ACTION ITEM -
Use the blog post about an early morning Uber ride to answer these short questions.
(a) Around what time did the driver get the first ride?
(b) Where did the customer put his suitcase?
(c) What subjects did the customer's daughter teach at the high school?
##### READING TEXT #####
Yesterday was one of those days.
Just a Little Something
One of the worst things about Ubering is that I feel compelled to wake up before dawn--as early as 5:30!--to try to catch an airport run, which is typically the best fare of the day. Because I'd been having trouble sleeping the last couple of nights due to a bit of anxiety that I brought on myself, I slept a little later and got my first ride around 6:30.
I felt pretty bleary-eyed and not overly cheerful, but I put on a bright smile as I opened the front passenger door and motioned for my customer to join me up front. (I can't stand having people sit behind me, and they are much more likely to talk up in the front seat so that I don't have to endure long, awkward silences.)
After kissing his wife with shocking passion for 6 in the morning, he tossed his suitcase into the backseat (airport run, ka-ching!) and then greeted me warmly. We hadn't gone a block before he learned that I am an aspiring English teacher.
"Say, I noticed that you came from the other side of the park," he said.
Goosebumps rose on my arms, but then I realized that there was no reason for him to suspect that he was my first ride and thus that I'd been coming from home. For all he knew, I'd been up at 4 like the hard-core Uber drivers.
"Yes," I said cautiously.
"Well, my daughter lives over there on B-- Drive. Are you familiar with it?"
My eyebrows rose. That's the little street that leads to my cul-de-sac. "B-- Drive? Yes, I know it."
"The reason I mention it is that she is an English and ESL teacher over at C- T- High School. Or, she was. She's going out on maternity leave, and she's going to be a stay-at-home mom. I bet she could give you some--"
##### DATA PROVIDED #####
Relaxed structures: C2/c Bi2Se3O10(110) on Fm-3m BaS(100)

3 cells of Bi2Se3O10(110) on 10 of BaS(100), with [1-10] along [011]; the film is strained by +3.9% and −0.1% in the plane and −1.2% along its normal. The learned potential PET-MAD placed the film on the substrate, for up to three pairs of terminations. DFT then relaxed up to 6 Å on each side of the interface, with the rest of the substrate held and the rest of the film rigid, and the same atoms of each slab alone.

The interface (60 Ba, 36 Bi, 180 O, 60 S and 54 Se atoms), relaxed in r2SCAN+rVV10:
390
Lattice="9.034 0 0 0 22.585 0 0 0 51.2" pbc="T T F"
S 0.002 0.002 6.812
S 4.519 0.002 6.812
Ba 2.262 2.259 6.806
Ba 6.779 2.259 6.806
S 0.002 4.519 6.812
S 4.519 4.519 6.812
Ba 2.262 6.776 6.806
Ba 6.779 6.776 6.806
S 0.002 9.036 6.812
S 4.519 9.036 6.812
Ba 2.262 11.293 6.806
Ba 6.779 11.293 6.806
S 0.002 13.553 6.812
S 4.519 13.553 6.812
Ba 2.262 15.81 6.806
Ba 6.779 15.81 6.806
S 0.002 18.07 6.812
S 4.519 18.07 6.812
Ba 2.262 20.327 6.806
Ba 6.779 20.327 6.806
Ba 0.004 0.004 9.946
Ba 4.521 0.004 9.946
S 2.26 2.264 9.938
S 6.777 2.264 9.938
Ba 0.004 4.521 9.946
Ba 4.521 4.521 9.946
S 2.26 6.781 9.938
S 6.777 6.781 9.938
Ba 0.004 9.038 9.946
Ba 4.521 9.038 9.946
S 2.26 11.298 9.938
S 6.777 11.298 9.938
Ba 0.004 13.555 9.946
Ba 4.521 13.555 9.946
S 2.26 15.815 9.938
S 6.777 15.815 9.938
Ba 0.004 18.072 9.946
Ba 4.521 18.072 9.946
S 2.26 20.332 9.938
S 6.777 20.332 9.938
S 0 0 13.155
S 4.517 0 13.155
Ba 2.259 2.259 13.155
Ba 6.775 2.259 13.155
S 0 4.517 13.155
S 4.517 4.517 13.155
Ba 2.259 6.775 13.155
Ba 6.775 6.775 13.155
S 0 9.034 13.155
S 4.517 9.034 13.155
Ba 2.259 11.292 13.155
Ba 6.775 11.292 13.155
S 0 13.551 13.155
S 4.517 13.551 13.155
Ba 2.259 15.809 13.155
Ba 6.775 15.809 13.155
S 0 18.068 13.155
S 4.517 18.068 13.155
Ba 2.259 20.326 13.155
Ba 6.775 20.326 13.155
Ba 0 0 16.349
Ba 4.517 0 16.349
S 2.259 2.259 16.349
S 6.775 2.259 16.349
Ba 0 4.517 16.349
Ba 4.517 4.517 16.349
S 2.259 6.775 16.349
S 6.775 6.775 16.349
Ba 0 9.034 16.349
Ba 4.517 9.034 16.349
S 2.259 11.292 16.349
S 6.775 11.292 16.349
Ba 0 13.551 16.349
Ba 4.517 13.551 16.349
S 2.259 15.809 16.349
S 6.775 15.809 16.349
Ba 0 18.068 16.349
Ba 4.517 18.068 16.349
S 2.259 20.326 16.349
S 6.775 20.326 16.349
S 4.532 0.005 19.43
Ba 2.255 6.751 19.395
Ba 6.751 2.264 19.521
Ba 2.265 11.281 19.549
Ba 6.748 11.285 19.519
S 4.553 18.057 19.542
Ba 2.267 20.336 19.478
Ba 6.835 20.318 19.529
S 0.002 0.033 19.561
Ba 2.259 2.276 19.562
S 4.497 4.532 19.6
S 8.998 4.531 19.569
Ba 6.718 6.766 19.642
S 9.015 9.038 19.597
S 8.999 13.536 19.646
S 4.559 13.559 19.608
Ba 2.276 15.852 19.59
Ba 6.811 15.856 19.59
S 0.04 18.052 19.582
S 4.492 9.03 19.653
S 2.188 6.444 22.398
S 2.344 20.467 22.519
Ba 4.609 22.577 22.517
S 2.204 2.25 22.645
S 2.224 11.217 22.6
S 6.939 20.374 22.585
S 6.725 2.194 22.727
Ba 8.807 4.322 22.714
S 2.303 15.867 22.742
Ba 0.025 0 22.785
S 6.766 6.796 22.771
Ba 0.028 9.042 22.784
S 6.651 11.198 22.824
Ba 0.137 13.567 22.834
Ba 4.296 13.583 22.799
Ba 4.637 18.261 22.809
S 7.034 16.087 22.898
Ba 0.234 18.263 22.956
Ba 4.523 4.323 23.149
Ba 4.389 8.927 23.083
O 6.566 13.715 24.286
Se 1.694 6.301 24.58
O 2.537 7.778 24.854
Se 6.719 12.116 24.96
O 4.343 19.677 25.047
O 2.715 5.065 25.073
O 8.404 12.042 25.142
O 4.097 22.336 25.114
O 5.194 17.132 25.226
Se 3.186 20.824 25.328
O 3.888 12.661 25.363
Bi 6.918 15.575 25.525
O 0.188 9.025 25.61
O 4.095 9.973 25.737
O 1.128 18.231 25.713
O 3.067 2.462 26.041
Se 7.538 9.094 25.998
Se 1.396 1.99 26.075
O 7.947 4.775 26.21
Se 3.911 16.558 26.207
Se 3.598 11.42 26.376
O 4.848 15.084 26.431
O 7.441 2.065 26.522
O 5.42 3.756 26.531
O 1.487 0.374 26.551
Bi 4.787 1.156 26.641
O 7.293 7.544 26.591
O 2.002 11.239 26.77
O 0.291 20.579 26.773
Se 7.026 3.595 26.923
Bi 2.067 8.567 26.871
O 6.821 13.361 26.877
O 1.258 6.411 26.982
O 7.843 18.316 27.046
Se 0.337 18.913 26.972
O 4.06 7.054 27.148
O 0.455 14.614 27.07
O 3.397 20.767 27.07
O 6.388 21.986 27.201
O 7.423 10.134 27.338
O 1.049 2.946 27.47
Bi 2.656 4.581 27.619
Bi 8.626 12.158 27.591
O 4.138 17.526 27.59
Bi 5.461 19.371 27.711
O 4.437 11.671 27.797
Bi 8.396 6.374 28.086
Bi 5.31 13.852 28.34
O 2.845 15.086 28.328
Bi 1.739 21.521 28.332
O 1.188 18.839 28.409
O 3.539 0.644 28.476
Se 1.231 14.806 28.514
O 6.595 15.76 28.486
O 8.708 0.143 28.639
O 7.201 3.865 28.563
O 0.461 8.353 28.555
Se 4.45 7.218 28.746
Se 7.127 22.247 28.672
O 6.021 7.559 29.048
O 1.085 4.908 29.273
O 3.657 8.569 29.329
O 7.037 12.465 29.286
O 0.924 13.411 29.343
O 4.025 19.974 29.292
O 6.426 0.953 29.427
O 0.689 16.099 29.402
O 6.955 20.798 29.417
O 3.288 3.1 29.468
O 3.928 5.848 29.485
O 6.116 18.208 29.515
O 0.133 10.754 29.648
Se 6.532 16.629 29.945
Se 3.545 1.547 29.989
Bi 8.576 2.461 30.086
Se 0.486 9.197 30.07
Bi 5.689 9.887 30.139
Bi 2.584 17.459 30.084
O 1.925 1.028 30.516
O 7.948 8.556 30.516
O 4.936 16.084 30.516
Se 1.5 5.15 30.946
O 7.028 5.711 30.932
Se 7.523 12.679 30.946
O 4.016 13.24 30.932
Se 4.512 20.207 30.946
O 1.005 20.768 30.932
O 0.681 6.609 31.199
O 6.704 14.137 31.199
O 3.693 21.666 31.199
O 6.806 3.033 31.293
O 3.795 10.561 31.293
O 0.783 18.09 31.293
Se 5.992 4.494 31.549
Se 2.981 12.022 31.549
Se 9.004 19.551 31.549
O 0.474 3.926 31.565
O 6.497 11.454 31.565
O 3.485 18.983 31.565
O 8.573 1.095 31.974
O 5.561 8.623 31.974
O 2.55 16.151 31.974
Bi 7.908 7.246 32.369
Bi 4.897 14.774 32.369
Bi 1.885 22.302 32.369
Se 6.991 0.574 32.543
Se 3.979 8.102 32.543
Se 0.968 15.631 32.543
O 3.822 1.267 32.849
O 0.811 8.795 32.849
O 6.833 16.323 32.849
O 4.359 6.485 32.88
O 1.348 14.013 32.88
O 7.371 21.541 32.88
O 3.432 3.971 33.075
O 0.42 11.499 33.075
O 6.443 19.028 33.075
O 6.406 4.661 33.251
O 3.394 12.19 33.251
O 0.383 19.718 33.251
Se 3.223 2.491 33.778
O 0.221 5.786 33.786
Se 0.211 10.02 33.778
O 6.244 13.314 33.786
Se 6.234 17.548 33.778
O 3.232 20.842 33.786
O 1.648 2.028 33.989
O 7.67 9.557 33.989
O 4.659 17.085 33.989
O 7.013 1.355 34.069
O 4.002 8.884 34.069
O 0.991 16.412 34.069
Bi 8.449 3.119 34.297
Bi 5.437 10.648 34.297
Bi 2.426 18.176 34.297
Bi 4.822 5.348 34.725
Bi 1.81 12.876 34.725
Bi 7.833 20.404 34.725
O 2.589 6.436 35.034
O 6.25 7.11 34.957
O 8.612 13.964 35.034
O 3.239 14.638 34.957
O 5.6 21.492 35.034
O 0.227 22.167 34.957
O 4.021 2.677 35.221
Se 1.012 5.976 35.234
O 1.01 10.205 35.221
Se 7.034 13.504 35.234
O 7.032 17.734 35.221
Se 4.023 21.032 35.234
O 6.862 3.798 35.775
O 3.851 11.326 35.775
O 0.839 18.855 35.775
O 0.796 4.498 35.94
O 6.819 12.026 35.94
O 3.807 19.555 35.94
O 8.905 1.983 36.142
O 5.894 9.511 36.142
O 2.882 17.04 36.142
O 0.409 7.203 36.156
O 6.431 14.732 36.156
O 3.42 22.26 36.156
Se 0.247 0.367 36.483
Se 6.27 7.895 36.483
Se 3.259 15.423 36.483
Bi 5.355 1.224 36.655
Bi 2.344 8.752 36.655
Bi 8.367 16.28 36.655
O 4.686 7.379 37.046
O 1.675 14.907 37.046
O 7.697 22.435 37.046
Se 7.272 3.973 37.475
O 3.766 4.534 37.462
Se 4.261 11.501 37.475
O 0.754 12.062 37.462
Se 1.25 19.029 37.475
O 6.777 19.59 37.462
O 6.453 5.432 37.728
O 3.442 12.96 37.728
O 0.431 20.488 37.728
O 3.544 1.856 37.822
O 0.533 9.384 37.822
O 6.556 16.912 37.822
O 6.246 2.748 38.095
Se 2.73 3.316 38.079
O 3.235 10.277 38.095
Se 8.753 10.845 38.079
O 0.223 17.805 38.095
Se 5.742 18.373 38.079
O 2.3 7.445 38.504
O 8.322 14.974 38.504
O 5.311 22.502 38.504
Bi 4.632 6.031 38.921
Bi 1.621 13.559 38.921
Bi 7.643 21.087 38.921
Se 0.699 6.898 38.982
Se 6.722 14.426 38.982
Se 3.711 21.955 38.982
O 1.077 5.325 39.405
O 7.099 12.854 39.405
O 4.088 20.382 39.405
O 0.282 2.659 39.486
O 6.305 10.188 39.486
O 3.293 17.716 39.486
O 6.699 7.456 39.679
O 3.687 14.984 39.679
O 0.676 22.512 39.679
O 3.161 3.496 39.76
O 0.149 11.024 39.76
O 6.172 18.553 39.76
O 7.4 0.914 40.281
Se 9.008 1.284 40.316
O 5.879 4.548 40.332
O 4.389 8.442 40.281
Se 5.996 8.812 40.316
O 2.868 12.076 40.332
O 1.378 15.971 40.281
Se 2.985 16.34 40.316
O 8.89 19.605 40.332
O 3.694 0.188 40.51
O 0.682 7.717 40.51
O 6.705 15.245 40.51
Bi 5.278 1.948 40.802
Bi 2.266 9.476 40.802
Bi 8.289 17.005 40.802
Bi 1.581 4.136 41.31
Bi 7.604 11.664 41.31
Bi 4.592 19.193 41.31
O 3.172 5.73 41.5
O 0.161 13.258 41.5
O 6.183 20.787 41.5
O 8.202 4.996 41.631
O 5.19 12.524 41.631
O 2.179 20.053 41.631
O 0.569 1.551 41.844
Se 6.576 4.761 41.828
O 6.592 9.079 41.844
Se 3.565 12.289 41.828
O 3.58 16.607 41.844
Se 0.554 19.817 41.828
O 3.475 2.149 42.183
O 0.464 9.678 42.183
O 6.487 17.206 42.183
O 5.846 0.69 42.546
O 6.259 3.294 42.525
Bi 8.402 7.494 42.455
O 2.835 8.218 42.546
O 3.247 10.822 42.525
Bi 5.39 15.023 42.455
O 8.858 15.747 42.546
O 0.236 18.35 42.525
Bi 2.379 22.551 42.455
O 6.038 6.057 42.662
O 3.027 13.585 42.662
O 0.015 21.114 42.662
O 1.161 6.226 43.002
Se 2.852 6.59 42.963
O 7.183 13.755 43.002
Se 8.875 14.118 42.963
O 4.172 21.283 43.002
Se 5.863 21.646 42.963
O 2.299 3.81 43.747
O 8.321 11.338 43.747
O 5.31 18.867 43.747
Se 3.427 2.609 43.916
Se 0.416 10.137 43.916
Se 6.439 17.666 43.916
O 2.599 1.179 44.347
O 8.622 8.707 44.347
O 5.611 16.235 44.347

The strained slab of C2/c Bi2Se3O10(110) alone (36 Bi, 180 O and 54 Se atoms), relaxed in r2SCAN+rVV10:
270
Lattice="9.034 0 0 0 22.585 0 0 0 33.6" pbc="T T F"
O 1.649 7.282 6.963
O 7.671 14.81 6.963
O 4.661 22.338 6.964
Se 0.771 5.884 7.398
Se 6.794 13.412 7.397
Se 3.782 20.94 7.397
O 1.857 4.653 7.592
O 7.88 12.18 7.591
O 4.868 19.709 7.592
O 3.035 2.249 8.308
O 0.023 9.779 8.308
O 6.047 17.306 8.308
Se 1.347 1.902 8.361
Se 7.369 9.431 8.361
Se 4.359 16.96 8.36
O 7.234 2.409 8.706
O 4.221 9.937 8.706
O 1.21 17.465 8.706
O 1.351 0.273 8.782
Bi 4.841 0.983 8.845
O 7.066 5.173 8.791
O 7.374 7.803 8.783
Bi 1.829 8.512 8.845
O 4.054 12.701 8.791
O 4.364 15.331 8.782
Bi 7.852 16.04 8.845
O 1.042 20.229 8.791
O 0.741 6.378 9.127
O 6.763 13.905 9.127
O 3.752 21.433 9.127
Se 6.69 3.723 9.501
O 3.622 6.954 9.504
Se 3.678 11.251 9.5
O 0.61 14.481 9.506
Se 0.666 18.779 9.501
O 6.633 22.01 9.506
O 5.059 3.524 9.65
O 2.047 11.052 9.65
O 8.069 18.58 9.651
O 1.049 2.754 9.837
O 7.071 10.284 9.836
O 4.06 17.811 9.837
Bi 2.643 4.341 10.03
Bi 8.665 11.87 10.03
Bi 5.654 19.398 10.031
Bi 7.975 6.551 10.513
Bi 4.963 14.08 10.513
Bi 1.952 21.608 10.513
O 3.543 0.774 10.814
O 0.532 8.302 10.814
O 6.555 15.83 10.814
O 8.86 0.034 11.039
O 7.343 3.949 11.014
Se 4.239 7.213 11.024
O 5.849 7.563 11.038
O 4.332 11.477 11.013
Se 1.227 14.74 11.026
O 2.837 15.09 11.039
O 1.32 19.005 11.013
Se 7.25 22.269 11.026
O 1.065 4.985 11.567
O 7.087 12.514 11.567
O 4.076 20.042 11.567
O 6.57 1.042 11.677
O 3.559 8.571 11.676
O 0.547 16.098 11.678
O 3.928 5.835 11.847
O 0.917 13.362 11.849
O 6.94 20.891 11.848
O 3.17 3.171 11.918
O 0.158 10.7 11.918
O 6.181 18.227 11.918
Se 3.533 1.593 12.341
Se 0.521 9.122 12.341
Se 6.544 16.65 12.341
Bi 8.624 2.474 12.408
Bi 5.612 10.002 12.408
Bi 2.601 17.531 12.408
O 1.929 1.052 12.819
O 7.951 8.581 12.819
O 4.94 16.109 12.819
Se 1.504 5.175 13.248
O 7.031 5.736 13.235
Se 7.526 12.703 13.248
O 4.02 13.264 13.235
Se 4.515 20.231 13.248
O 1.008 20.792 13.235
O 0.685 6.633 13.501
O 6.707 14.162 13.501
O 3.696 21.69 13.501
O 6.809 3.058 13.595
O 3.798 10.586 13.595
O 0.787 18.114 13.595
O 0.477 3.95 13.868
Se 5.996 4.518 13.852
O 6.5 11.479 13.868
Se 2.984 12.047 13.852
O 3.489 19.007 13.868
Se 9.007 19.575 13.852
O 8.576 1.119 14.277
O 5.565 8.647 14.277
O 2.554 16.176 14.277
Bi 7.911 7.27 14.672
Bi 4.9 14.799 14.672
Bi 1.889 22.327 14.672
Se 6.994 0.598 14.845
Se 3.983 8.127 14.845
Se 0.972 15.655 14.845
O 3.825 1.291 15.152
O 4.363 6.509 15.182
O 0.814 8.819 15.152
O 1.351 14.038 15.182
O 6.837 16.348 15.152
O 7.374 21.566 15.182
O 3.435 3.995 15.377
O 0.424 11.524 15.377
O 6.446 19.052 15.377
O 6.409 4.686 15.553
O 3.398 12.214 15.553
O 0.386 19.742 15.553
Se 3.226 2.515 16.08
O 0.225 5.81 16.088
Se 0.215 10.044 16.08
O 6.247 13.338 16.088
Se 6.237 17.572 16.08
O 3.236 20.867 16.088
O 1.651 2.053 16.291
O 7.674 9.581 16.291
O 4.662 17.109 16.291
O 7.017 1.38 16.372
O 4.006 8.908 16.372
O 0.994 16.437 16.372
Bi 8.452 3.144 16.599
Bi 5.441 10.672 16.599
Bi 2.429 18.201 16.599
Bi 4.825 5.372 17.027
Bi 1.814 12.9 17.027
Bi 7.836 20.429 17.027
O 2.592 6.46 17.336
O 6.253 7.135 17.26
O 8.615 13.989 17.336
O 3.242 14.663 17.26
O 5.604 21.517 17.336
O 0.231 22.191 17.26
O 4.024 2.701 17.523
Se 1.015 6 17.536
O 1.013 10.23 17.523
Se 7.038 13.528 17.536
O 7.036 17.758 17.523
Se 4.026 21.057 17.536
O 6.865 3.822 18.078
O 3.854 11.351 18.078
O 0.843 18.879 18.078
O 0.799 4.522 18.243
O 6.822 12.051 18.243
O 3.811 19.579 18.243
O 8.909 2.007 18.445
O 5.897 9.536 18.445
O 2.886 17.064 18.445
O 0.412 7.228 18.459
O 6.435 14.756 18.459
O 3.423 22.284 18.459
Se 0.251 0.391 18.786
Se 6.273 7.919 18.786
Se 3.262 15.448 18.786
Bi 5.359 1.248 18.957
Bi 2.348 8.777 18.957
Bi 8.37 16.305 18.957
O 4.689 7.403 19.348
O 1.678 14.931 19.348
O 7.701 22.46 19.348
Se 7.276 3.997 19.778
O 3.769 4.558 19.764
Se 4.264 11.525 19.778
O 0.758 12.086 19.764
Se 1.253 19.054 19.778
O 6.78 19.615 19.764
O 6.457 5.456 20.031
O 3.445 12.984 20.031
O 0.434 20.513 20.031
O 3.548 1.88 20.125
O 0.536 9.408 20.125
O 6.559 16.937 20.125
O 6.249 2.773 20.397
Se 2.734 3.341 20.381
O 3.238 10.301 20.397
Se 8.756 10.869 20.381
O 0.227 17.83 20.397
Se 5.745 18.398 20.381
O 2.303 7.47 20.806
O 8.326 14.998 20.806
O 5.314 22.526 20.806
Bi 4.636 6.055 21.223
Bi 1.624 13.583 21.223
Bi 7.647 21.112 21.223
Se 0.703 6.922 21.284
Se 6.725 14.451 21.284
Se 3.714 21.979 21.284
O 1.08 5.35 21.707
O 7.103 12.878 21.707
O 4.091 20.406 21.707
O 0.285 2.684 21.788
O 6.308 10.212 21.788
O 3.297 17.74 21.788
O 6.702 7.48 21.982
O 3.691 15.008 21.982
O 0.679 22.537 21.982
O 3.164 3.52 22.063
O 0.153 11.049 22.063
O 6.175 18.577 22.063
O 7.404 0.938 22.584
Se 9.011 1.308 22.619
O 5.882 4.573 22.634
O 4.392 8.467 22.584
Se 6 8.836 22.619
O 2.871 12.101 22.634
O 1.381 15.995 22.584
Se 2.988 16.365 22.619
O 8.894 19.629 22.634
O 3.697 0.213 22.812
O 0.686 7.741 22.812
O 6.708 15.269 22.812
Bi 5.281 1.972 23.104
Bi 2.27 9.501 23.104
Bi 8.293 17.029 23.104
Bi 1.584 4.161 23.612
Bi 7.607 11.689 23.612
Bi 4.596 19.217 23.612
O 3.175 5.754 23.802
O 0.164 13.283 23.802
O 6.187 20.811 23.802
O 8.205 5.02 23.933
O 5.194 12.549 23.933
O 2.182 20.077 23.933
O 0.573 1.575 24.147
Se 6.58 4.785 24.131
O 6.595 9.103 24.147
Se 3.568 12.313 24.131
O 3.584 16.632 24.147
Se 0.557 19.842 24.131
O 3.478 2.174 24.485
O 0.467 9.702 24.485
O 6.49 17.23 24.485
O 5.85 0.714 24.848
O 6.262 3.318 24.828
Bi 8.405 7.519 24.757
O 2.838 8.243 24.848
O 3.251 10.846 24.828
Bi 5.394 15.047 24.757
O 8.861 15.771 24.848
O 0.239 18.375 24.828
Bi 2.382 22.576 24.757
O 6.042 6.081 24.965
O 3.03 13.61 24.965
O 0.019 21.138 24.965
O 1.164 6.251 25.305
Se 2.855 6.614 25.265
O 7.187 13.779 25.305
Se 8.878 14.142 25.265
O 4.175 21.307 25.305
Se 5.867 21.671 25.265
O 2.302 3.834 26.049
O 8.325 11.363 26.049
O 5.313 18.891 26.049
Se 3.431 2.634 26.218
Se 0.419 10.162 26.218
Se 6.442 17.69 26.218
O 2.603 1.203 26.65
O 8.626 8.731 26.65
O 5.614 16.26 26.65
#####
TASK ANSWER -
(a) Around 6:30.
(b) In the backseat.
(c) English and ESL.